- **PAGE TEXT**:

Segment Open

Starting point is 00:03:05 And sometimes it's like, well, how do I copy files here? Here's our API. I don't want an API. I want to go to the Finder or to the Windows Explorer and draggy-droppy the file. Can I do that? They're like, no, no, no, you can't do that. No way. You can run our app maybe.
Starting point is 00:03:19 Yeah, so this is in theory. This is so cool. Yeah, I'm glad you like it. It's awesome. I think it'll allow people to move data around from, especially it seems relevant to scientists who need to put a bunch of data in the cloud and run it, but then they might be want that data locally and keep it in sync and stuff. And it's really frustrating when your expertise is in something else. It's not in computer science.
Starting point is 00:03:40 And like everything I pick up is because I'm only forced to learn it. And I don't want to learn the Amazon API and I don't want to learn the Google API. This like gives me maybe one tool that I can just be caught agnostic and move my data around in a way that I'm already comfortable with. Yeah, I agree. Yeah. Here's the, um, uh, the thing I was looking at. Yeah.

Segment Closed

- **ASSIGNED TASK**:
In the transcript about copying files and moving data, which two companies' APIs does a speaker not want to learn?

- **INFORMATION PROVIDED**:
Segment Open

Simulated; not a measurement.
{"property": "migration barrier of a dopant or an impurity", "host": "Al2O3", "host_structure": "θ-phase", "guest": "Cl", "defect": "interstitial Cl", "charge": -1, "unpaired_electrons": 0, "choice_of_charge": "A rough first look in r²SCAN tried the charges +1 and −1. This one was taken as the lowest of those over part of the gap. It needn't be the stable one at a given Fermi level.", "definition": "The highest point of the lowest path that was found on which the guest can travel without end in at least one direction, counted from the defect's lowest form (a form is a relaxed local minimum), at a fixed charge and spin. As for diffusion in equilibrium, the path needn't pass through that form, though a guest that starts there has to get out of it first. The guest may take a host atom's site while that atom stays beside it (within 3.3 Å for the lowest form, unless the path has a lower one, and about 4.7 Å on the way, or 0.3 Å more in the larger cell). It leaves out the energy to form the defect, and any trapping at others.", "method": "Plane-wave PAW DFT in our DFT code, on the host's r²SCAN lattice, with the supercell fixed and all atoms free. Forms were relaxed from many starts and joined by climbing-image elastic bands, in r²SCAN at 420 eV, in 100 sites with one mean-value k-point. The search then went on from its low forms and hops in 240 sites with the Γ point. In all it took 207 relaxations and 142 bands in r²SCAN. r²SCAN's barrier is from single points on the deciding structures, at 520 eV with one mean-value k-point. HSE06's adds to each of those the change from r²SCAN to HSE06 in the 100-site cell, where both relaxed the forms and the bands. HSE06 had no search of its own. The barrier has no spin polarisation. Single points at 420 eV, with the searches' k-points, then tested the lowest form and the highest saddle against r²SCAN's triplet and, if that lay under 2.5 eV above, against a start with opposite spins. Warnings about magnetism can come from those. A charged cell has a uniform background, and no correction, which would nearly cancel in a barrier. There is no zero-point, thermal, spin–orbit or added dispersion term.", "known_errors": "Against measured barriers of interstitials, r²SCAN missed 13 in covalent semiconductors, mostly silicon, by 0.11 eV on average (at worst 0.75 too low); 5 of H, Li and He in TiO₂, SnO₂ and In₂O₃ by 0.42 eV on average (at worst 1.15 too low); and 10 loosely measured ones, most in nitrides, by 0.43 eV on average (at worst 1.15 too low). HSE06 did about as well. None was of a halogen or in HfO₂, ZrO₂ or Al₂O₃, and a measured barrier can include trapping or be along a harder direction. The search can miss a lower form or path. A second one, with other random starts and twice the effort, moved 3 of 97 barriers by over 0.1 eV. VASP, on the same structures, came within 0.02 eV of 18 r²SCAN barriers of closed-shell defects in hosts with a gap, on average, and 0.11 at worst.", "migration_barrier_eV": {"r2SCAN": 0.46, "HSE06": 0.46}, "r2SCAN_barrier_is_for_travel": "along [0 1 0]", "directions": {"about": "These are r²SCAN's as relaxed, and those by extent count from form A. Directions and planes are in the conventional cell, and stand for their equivalents, which together may span more dimensions than one path does. All but the lowest had a lighter search, and so are upper bounds.", "r2SCAN_barriers_by_extent_of_travel_eV": {"along [0 1 0]": 0.46, "within the (2 0 1) plane": 3.35, "in all three dimensions": 3.45}, "if_it_never_rests_on_a_host_site": {"r2SCAN_barrier_eV": 0.31, "from_a_form_whose_r2SCAN_energy_is_eV": 0.15, "which_is": "Cl between the sites. Nearest to the guest are 1 O at 2.26 Å, 3 Al at 2.27 to 2.33 Å, 4 O at 2.47 to 2.57 Å, 3 Al at 2.59 to 2.77 Å and at least 1 O at 2.81 Å."}}, "path": {"about": "Structures and energies here are r²SCAN's as relaxed, before the final single points, and energies count from form A. A letter stands for all of a form's copies by symmetry, and a hop may be taken either way. Up to five of the lowest forms are listed, with those on the path. Other atoms than those named may lie well off their sites.", "forms": {"A": {"r2SCAN_energy_eV": 0.0, "is": "Cl 0.4 Å from a site of O, with a displaced O atom 3.1 Å from it. Nearest to the guest are 3 Al at 2.22 to 2.38 Å and 2 O at 2.73 to 2.76 Å."}, "B": {"r2SCAN_energy_eV": 0.15, "is": "Cl between the sites. Nearest to the guest are 1 O at 2.26 Å, 3 Al at 2.27 to 2.33 Å, 4 O at 2.47 to 2.57 Å, 3 Al at 2.59 to 2.77 Å and at least 1 O at 2.81 Å."}, "C": {"r2SCAN_energy_eV": 0.55, "is": "Cl 0.3 Å from a site of O, with a displaced O atom 3.3 Å from it. Nearest to the guest are 4 Al at 2.30 to 2.45 Å and 6 O at 2.71 to 2.85 Å."}, "D": {"r2SCAN_energy_eV": 0.56, "is": "Cl on a site of O, with a displaced O atom 2.8 Å from it. Nearest to the guest are 4 Al at 2.25 to 2.41 Å and 3 O at 2.80 Å."}, "E": {"r2SCAN_energy_eV": 0.58, "is": "Cl on a site of O, with a displaced O atom 2.7 Å from it. Nearest to the guest are 3 Al at 2.18 to 2.21 Å and 2 O at 2.67 to 2.71 Å."}}, "hops": [{"hop": 1, "between": ["B", "B"], "largest_moves": "Cl by 1.7 Å", "r2SCAN_energies_along_it_eV": [0.15, 0.31, 0.46, 0.39, 0.22, 0.15], "is_the_highest": true}], "a_sequence_of_hops_that_repeats": [1], "at_the_highest_saddle": "Nearest to the guest are 2 Al at 2.20 Å, 2 O at 2.37 Å, 2 Al at 2.56 Å and 4 O at 2.59 to 2.67 Å.", "r2SCAN_top_of_the_lowest_path_found_that_passes_through_A_as_relaxed_eV": 1.5}, "r2SCAN_as_relaxed_by_sites_in_the_supercell_eV": {"100": 0.36, "240": 0.46, "100, for the larger cell's form and saddle": 0.36}, "structures": {"about": "The cells are the host's r²SCAN ones. The atoms are those within 4.5 Å of the guest, in Å from it, as r²SCAN relaxed them. The saddle needn't lie beside the lowest form.", "space_group": "C2/m (12)", "conventional_cell_ang": [[11.807, 0.0, 0.0], [0.0, 2.909, 0.0], [-1.365, 0.0, 5.451]], "supercell_ang": [[2.729, 8.728, -10.903], [2.729, -8.728, -10.903], [-13.171, 0.0, 5.451]], "lowest_form": ["Cl 0.00 0.00 0.00", "Al 0.88 -0.03 2.04", "Al 0.69 -1.66 -1.49", "Al 0.81 1.54 -1.63", "O -1.09 1.44 -2.05", "O -1.18 -1.54 -1.97", "Al -2.28 1.53 -0.59", "O 0.83 -0.08 -2.72", "O 1.61 1.50 1.81", "O -2.17 -1.54 1.04", "O -2.42 1.20 1.15", "O 1.69 -1.53 1.85", "O -0.62 -0.09 2.90", "Al -2.50 -1.47 -0.69", "O 0.34 -2.98 -0.22", "O 2.46 -1.53 -0.99", "O -1.14 2.85 0.21", "O 2.56 1.26 -1.17", "O 1.08 2.90 -0.45", "Al 0.49 2.87 1.25", "Al 0.72 -2.96 1.50", "Al -2.54 -0.13 2.27", "O -3.32 0.03 -1.03", "Al -1.04 -0.03 -3.35", "Al 3.48 -0.11 -0.71", "O 3.78 -0.05 1.01", "O -0.65 2.85 2.77", "O -0.57 -2.96 2.75", "O 0.81 -3.01 -2.74", "Al -2.32 2.89 1.86", "O 0.87 2.89 -2.89", "Al 3.47 1.46 2.09", "Al 3.17 2.89 -0.74", "Al -2.43 -2.98 2.13", "Al 3.54 -1.52 2.15", "Al -0.83 1.41 4.18"], "highest_saddle": ["Cl 0.00 0.00 0.00", "Al -1.73 0.75 -1.13", "Al 1.73 -0.75 1.13", "O -2.11 0.83 0.68", "O 2.11 -0.83 -0.68", "Al 1.66 0.77 -1.79", "Al -1.66 -0.77 1.79", "O -0.35 0.78 -2.45", "O 0.35 -0.79 2.45", "O 1.31 2.24 -0.64", "O -1.31 -2.24 0.64", "Al 1.59 2.17 1.09", "Al -1.59 -2.18 -1.09", "O 2.56 0.76 1.45", "O -2.56 -0.76 -1.45", "O 0.24 2.14 2.30", "O -0.24 -2.14 -2.30", "Al -1.69 2.25 1.79", "Al 1.69 -2.25 -1.79", "O 1.71 -0.70 -3.14", "O -1.71 0.70 3.14", "O -2.56 2.25 -1.48", "O 2.56 -2.25 1.49", "Al -0.14 -0.69 -3.71", "Al 0.14 0.69 3.71", "O -1.26 3.63 0.59", "O 1.26 -3.64 -0.59", "O 3.48 0.86 -1.56", "O -3.48 -0.86 1.56", "Al -1.61 3.66 -1.13", "Al 1.61 -3.67 1.13", "O 1.70 2.20 -3.13", "O -1.70 -2.20 3.13", "Al -4.06 0.76 1.12", "Al 4.06 -0.76 -1.11", "Al -0.16 2.18 -3.74", "Al 0.16 -2.18 3.74", "Al 1.56 3.66 -1.76", "Al -1.56 -3.67 1.76", "O -0.30 3.66 -2.36", "O 0.30 -3.66 2.36"]}, "warnings_in_any_run_including_those_set_aside": {"cutoff_below_recommended": "The cutoff of 420 eV is below the recommended 500 eV.", "neb_end_point": "The last end point is at least 0.057 eV higher than another geometry on the same side of the energy maximum, so the barrier from this end point is underestimated.", "barrier_in_doubt": "The path is highest at an end point, so it has no barrier, to the accuracy of force_tolerance.", "lost_moment": "An atom or the cell lost its initial magnetic moment."}, "run_times": ["a first look at one charge, with several r²SCAN relaxations side by side, in our DFT code (101 atoms): 216 s on 16 vCPUs (AMD EPYC).", "a stretch of the search, which is many r²SCAN relaxations and elastic bands, in our DFT code, 3 runs (101 to 241 atoms): 3,500 to 6,242 s each on 16 vCPUs (AMD EPYC).", "r²SCAN single point, in our DFT code, 2 runs (101 atoms): 16 to 22 s each on 16 vCPUs (AMD EPYC).", "r²SCAN single point, at the higher cutoff and on the finer mesh, in our DFT code, 3 runs (241 atoms): 31 to 39 s each on 16 vCPUs (AMD EPYC).", "relaxations in r²SCAN and then in HSE06, in our DFT code, 2 runs (101 atoms): 53 to 55 s each on 16 vCPUs (AMD EPYC).", "elastic bands in r²SCAN and then in HSE06, with their ends' relaxations, in our DFT code (101 atoms): 215 s on 16 vCPUs (AMD EPYC).", "HSE06 single point, in our DFT code (101 atoms): 35 s on 16 vCPUs (AMD EPYC).", "r²SCAN single points that test a closed shell against spin-polarised states, in our DFT code, 3 runs (101 to 241 atoms): 43 to 82 s each on 16 vCPUs (AMD EPYC)."]}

Segment Closed

- **PROBLEM SOLUTION**:
Amazon and Google.